> _WORK REQUEST_
Exact reproduction required: the lines below from the line with "r2SCAN: 1.00 %" to the line with "rhombohedral F3 Li1 V1 (R3c)", both ends included, and no others.

[[ PROVIDED RECORDS open ]]

When a sheet of GeSSe (keeping the SnSSe lattice) is calculated with PET-OMat-S (machine-learned potential) (remark: without LO-TO splitting), the highest-frequency Γ mode without LO–TO splitting is 309 cm-1.
When WMoS3Se (P3m1) (+1.2% biaxial strain in the (0001) plane) is calculated with PET-OMat-S+D3(BJ) (machine-learned potential), the mean atomic volume is 18.4 Å³/atom.
When BaCaTi$_2$O$_6$ (P4mm, no. 99) is calculated with PBE, the a-axis lattice constant is 3.890 Å, the lattice parameter c is 8.629 Å, the D$_{calc}$ is 4.693 g/cm³, the average nearest-neighbour interatomic distance is 2.025 Å, the distance from barium to the closest atom in its first coordination shell is 2.751 Å and the maximum first-shell bond length around barium is 2.800 Å.
When ZrSi5N8 (I-4) is calculated with GFN1-xTB (tight binding), the effective mass of electrons is 4.13 m_0.
When Ga$_5$AlP$_6$ (P3m1, no. 156) (ε$_{biax}$ = +0.5% in the (0001) plane) is calculated with PBE, the a-axis lattice constant is 3.902 Å, the lattice parameter c is 19.15 Å, the D$_{calc}$ is 3.692 g/cm³, the average nearest-neighbour interatomic distance is 2.390 Å, the distance from gallium to the closest atom in its first coordination shell is 2.390 Å and the maximum first-shell bond length around gallium is 2.396 Å.
We ran r²SCAN+rVV10 on AgCuIn (P3m1) (remark: doubtful) and found that its average Fermi velocity is 10.43 10⁵ m/s.
When HgZnSSe (R3m, no. 160) (under uniaxial strain of +2% in the [0001] direction, other dimensions fixed) is calculated with PBEsol, the average nearest-neighbour interatomic distance is 2.423 Å, the distance from selenium to the closest atom in its first coordination shell is 2.486 Å and the maximum first-shell bond length around selenium is 2.654 Å.
We ran HSE06 on Sc$_2$O$_3$ (R$\bar{3}$c, no. 167) and found that its calculated direct gap E$_g$,dir is 6.217 eV. Experiment gives Sc2O3 (Ia-3) a band gap of 6.3 eV.
We ran HSE06@PBE on Mg$_8$S$_4$Se$_3$Te (P3m1, no. 156) (ε$_{biax}$ = +1.5% in the (0001) plane) and found that its calculated direct gap E$_g$,dir is 2.096 eV.
We ran PBEsol on wurtzite AlAs (P63mc) and found that its D$_{calc}$ is 3.691 g/cm³, its a-axis lattice constant is 4.009 Å, its lattice parameter c is 6.588 Å and its avg. NN distance at the Al site (4 neighbors) is 2.460 Å. In experiments on AlAs (F-43m), the density is 3.7 g/cm³.
When Rb$_2$ZrWCl$_6$ (P$\bar{3}$m1, no. 164) is calculated with PBE, the mean atomic volume is 27.5 Å³/atom.
When Pb$_2$SeS (P4/mmm, no. 123) (under uniaxial strain of +1.6% in the [001] direction) is calculated with PBE, the E$_{strain}$ is 2.400 meV per atom and the uniaxial normal stress (compression negative) is 1.673 GPa.
When Hf2TiSiO8 (Cmm2) is calculated with PBE, the direction-averaged hole mass m$_h$ (harmonic mean) is 2.411 m_0.
When MgZnGe2O6 (C2/c) is calculated with PBEsol, the calculated E$_g$ is 2.38 eV.
We ran PET-MAD-S 1.6 (machine-learned potential) on Pb$_2$ZrNbO$_6$ (P4/mmm, no. 123) (5 GPa) and found that its mean atomic volume is 13.4 Å³/atom.
When CdF$_2$ (P4$_2$/mnm, no. 136) (keeping the HgF$_2$ lattice) is calculated with PBE+D3(BJ) (remark: doubtful), the average nearest-neighbour interatomic distance is 2.180 Å and the avg. NN distance at the Cd site (2 neighbors) is 2.180 Å.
DFT results

NbWS3Se in P1, triclinic, bromine-for-selenium substitution (next to 2 Nb and 1 W), sublattice concentration 1/4 by rev-vdW-DF2 (remark: doubtful: it includes the strain energy of another functional's geometry) -> energy of substitution -0.58 eV
PdInSn in P3m1, (11-20) surface, 3.4 Å film by PBE -> mean nearest-neighbour distance 2.648 angstrom, slab thickness between the outermost nuclei 1.903 angstrom, minimum atomic pair distance r_min 2.629 angstrom
HfTiTe4 in P-3m1, trigonal by LDA+U -> N(E) within ~0.4 eV of EF 0.355 states/eV per atom
TiTaGeSi3 in C2, monoclinic by PBE -> minimum atomic pair distance r_min 2.544 angstrom
PtNi2 in P21/m, monoclinic, (010) surface, thickness t = 4.0 Å by PBEsol -> net spin moment 0.69 μ_B/atom
AgPd2AuSn2 in P-3m1, (10-10) surface, 16.1 Å film by PBEsol (remark: doubtful: the cells may differ in a second way, such as a distortion that only some of them made, so their differences needn't come from the stated change) -> workfunction 4.61 eV
PbGe7 in P3m1, neutral Pb vacancy, 32-atom cell, Pb-rich by LAK (remark: doubtful: it includes the strain energy of another functional's geometry) -> formation energy -0.07 eV
CuSnO2 in P4mm, tetragonal, 2D sheet, 3 ML by PBE+D3 (remark: doubtful) -> workfunction 4.80 eV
Computed values

At the PBEsol level, K4TaNb3S12 (R3m) shows a D_calc of 3.642 g/cc, an average distance from each atom to its closest neighbor of 2.497 Å, a unit-cell edge length a of 13.64 Å, a c of 8.489 Å, a Nb–neighbour distance averaged over the 3 closest atoms of 2.276 Å and a Ta–neighbour distance averaged over the 3 closest atoms of 2.286 Å.
At the PBE level, Al4Pt3 (C2/m) shows a density of states within about 0.4 eV of the Fermi energy of 0.365 states/eV per atom.
At the PET-OMat-S (machine-learned potential) level, ordered Zn0.5Cd0.5Se0.5S0.5 (Pm) shows a mixing enthalpy with respect to Pmn21 Zn2SeS and Pmn21 Cd2SeS of 9.777 meV/atom.
At the PBE level, GeO8Zr3 (I-42m) shows an E_form of -2.97 eV/atom.
According to PBE, the (11-20) surface of WC-type NbN (P-6m2) (8.8 Å film) has a specific surface energy of 2.86 J/m².
At the PBEsol level, a neutral Si vacancy defect (next to 3 Pd, 2 Pt, 5 Si and 3 Ti) in Pd3Pt2Si8Ti3 (Pm) (32-atom cell, μi = μi(pure element)) shows an energy of formation of 0.95 eV.
According to optB88-vdW, the (11-20) surface of delafossite AgInO2 (R-3m) (9.9 Å film) has an electron affinity of 4.80 eV.
According to PBE, a neutral V-on-Ta antisite in TaV4Mo (F-43m) (24-atom cell, from the pure elements) (remark: doubtful: it includes the strain energy of another functional's geometry) has an energy of formation of 0.54 eV.
According to r2SCAN, a (111) film of Au (about 7 Å thick, with Cu for the outermost Au) has a density of states within about 0.2 eV of the Fermi energy of 0.327 states/eV per atom.
According to PBE, body-centered cubic elemental tantalum(001) (21.3 Å thick layer) has a vacuum work function of 3.83 eV. Experiment gives it a work function of 4.15 eV (single crystal, (001) face).
According to PBEsol, a neutral Al vacancy in Ga3AlP3As (P3m1) (32-atom cell) (remark: doubtful: the moment doesn't fit the electron count, so bands are partly filled on this k-mesh) has a calculated largest energy gap near the Fermi level of 0.953 eV and a calculated E_gap (HOMO-LUMO) of 0.000 eV.
At the r2SCAN level, a (001) slab of hafnium(IV) oxide (thickness ≈ 10 Å, S substituted for the outermost O) shows an electron affinity of 4.04 eV.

Simulation summary

monoclinic indium antimonate (P2_1/c)
functional: Boltzmann equation in r2SCAN
share of the lattice thermal conductivity that is tunnelling between modes at 300 K by the Boltzmann equation in r2SCAN: 1.11 %
ratio of the best direction's lattice thermal conductivity to the worst's at 300 K by the Boltzmann equation in r2SCAN: 1.37
lattice thermal conductivity in r2SCAN at 300 K in the worst direction: 19.0 W/(m K)
mean width of the phonons, as a share of their frequency, at 300 K by the Boltzmann equation in r2SCAN: 0.93 %
mean lattice thermal conductivity at 300 K by the Boltzmann equation in r2SCAN: 21.40 W/(m K)

MgO2 (Pa-3)
functional: Boltzmann equation in r2SCAN
share of the lattice thermal conductivity that is tunnelling between modes at 300 K by the Boltzmann equation in r2SCAN: 2.00 %
ratio of the best direction's lattice thermal conductivity to the worst's at 300 K by the Boltzmann equation in r2SCAN: 1.00
lattice thermal conductivity in its worst direction at 300 K by the Boltzmann equation in r2SCAN: 39.42 W/(m K)
mean width of the phonons, as a share of their frequency, at 300 K by the Boltzmann equation in r2SCAN: 0.80 %
mean lattice thermal conductivity in r2SCAN at 300 K: 39.4 W/(m K)

Ag2InAlO4 (P-3m1)
functional: Boltzmann equation in r2SCAN
share of the lattice thermal conductivity that is tunnelling between modes at 300 K by the Boltzmann equation in r2SCAN: 1.00 %
ratio of the best direction's lattice thermal conductivity to the worst's at 300 K by the Boltzmann equation in r2SCAN: 1.28
lattice thermal conductivity in its worst direction at 300 K by the Boltzmann equation in r2SCAN: 14.15 W/(m K)
mean width of the phonons, as a share of their frequency, at 300 K by the Boltzmann equation in r2SCAN: 1.90 %
mean lattice thermal conductivity in r2SCAN at 300 K: 15.5 W/(m K)

tetragonal Gd1 O4 V2 (I4_1/amd)
functional: Boltzmann equation in r2SCAN
share of the lattice thermal conductivity that is tunnelling between modes at 300 K by the Boltzmann equation in r2SCAN: 5.34 %
mean width of the phonons, as a share of their frequency, at 300 K by the Boltzmann equation in r2SCAN: 1.46 %

monoclinic Cu2 Se2 Sn1 Te2 Zn1 (C2)
functional: Boltzmann equation in r2SCAN+rVV10
share of the lattice thermal conductivity that is tunnelling between modes at 300 K by the Boltzmann equation in r2SCAN: 1.49 %
mean width of the phonons, as a share of their frequency, in r2SCAN with dispersion forces at 300 K: 1.9 %

stannite copper zinc germanium sulfide
functional: Boltzmann equation in r2SCAN+rVV10
share of the lattice thermal conductivity that is tunnelling between modes at 300 K by the Boltzmann equation in r2SCAN: 1.41 %
ratio of the best direction's lattice thermal conductivity to the worst's at 300 K by the Boltzmann equation in r2SCAN: 1.16
lattice thermal conductivity in its worst direction at 300 K by the Boltzmann equation in r2SCAN: 9.29 W/(m K)
mean width of the phonons, as a share of their frequency, at 300 K by the Boltzmann equation in r2SCAN: 2.00 %
mean lattice thermal conductivity at 300 K by the Boltzmann equation in r2SCAN: 10.26 W/(m K)

rhombohedral F3 Li1 V1 (R3c)
functional: Boltzmann equation in r2SCAN
share of the lattice thermal conductivity that is tunnelling between modes at 300 K by the Boltzmann equation in r2SCAN: 17.97 %
mean width of the phonons, as a share of their frequency, at 300 K by the Boltzmann equation in r2SCAN: 4.13 %

LiAlO2 (P41212)
functional: Boltzmann equation in r2SCAN
share of the lattice thermal conductivity that is tunnelling between modes at 300 K by the Boltzmann equation in r2SCAN: 2.77 %
ratio of the lattice thermal conductivity in r2SCAN at 300 K in the best direction to that in the worst: 1.25
lattice thermal conductivity in r2SCAN at 300 K in the worst direction: 17.2 W/(m K)
mean width of the phonons, as a share of their frequency, in r2SCAN at 300 K: 1.2 %
mean lattice thermal conductivity at 300 K by the Boltzmann equation in r2SCAN: 18.66 W/(m K)
measured: thermal conductivity 13.5 W/(m K) (300 K, experimental value quoted from Ortiz et al.)

Ca2ScSbO6 (P21/c)
functional: Boltzmann equation in r2SCAN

[[ PROVIDED RECORDS closed ]]

> _SOLUTION TO THIS PROBLEM_
share of the lattice thermal conductivity that is tunnelling between modes at 300 K by the Boltzmann equation in r2SCAN: 1.00 %
ratio of the best direction's lattice thermal conductivity to the worst's at 300 K by the Boltzmann equation in r2SCAN: 1.28
lattice thermal conductivity in its worst direction at 300 K by the Boltzmann equation in r2SCAN: 14.15 W/(m K)
mean width of the phonons, as a share of their frequency, at 300 K by the Boltzmann equation in r2SCAN: 1.90 %
mean lattice thermal conductivity in r2SCAN at 300 K: 15.5 W/(m K)

tetragonal Gd1 O4 V2 (I4_1/amd)
functional: Boltzmann equation in r2SCAN
share of the lattice thermal conductivity that is tunnelling between modes at 300 K by the Boltzmann equation in r2SCAN: 5.34 %
mean width of the phonons, as a share of their frequency, at 300 K by the Boltzmann equation in r2SCAN: 1.46 %

monoclinic Cu2 Se2 Sn1 Te2 Zn1 (C2)
functional: Boltzmann equation in r2SCAN+rVV10
share of the lattice thermal conductivity that is tunnelling between modes at 300 K by the Boltzmann equation in r2SCAN: 1.49 %
mean width of the phonons, as a share of their frequency, in r2SCAN with dispersion forces at 300 K: 1.9 %

stannite copper zinc germanium sulfide
functional: Boltzmann equation in r2SCAN+rVV10
share of the lattice thermal conductivity that is tunnelling between modes at 300 K by the Boltzmann equation in r2SCAN: 1.41 %
ratio of the best direction's lattice thermal conductivity to the worst's at 300 K by the Boltzmann equation in r2SCAN: 1.16
lattice thermal conductivity in its worst direction at 300 K by the Boltzmann equation in r2SCAN: 9.29 W/(m K)
mean width of the phonons, as a share of their frequency, at 300 K by the Boltzmann equation in r2SCAN: 2.00 %
mean lattice thermal conductivity at 300 K by the Boltzmann equation in r2SCAN: 10.26 W/(m K)

rhombohedral F3 Li1 V1 (R3c)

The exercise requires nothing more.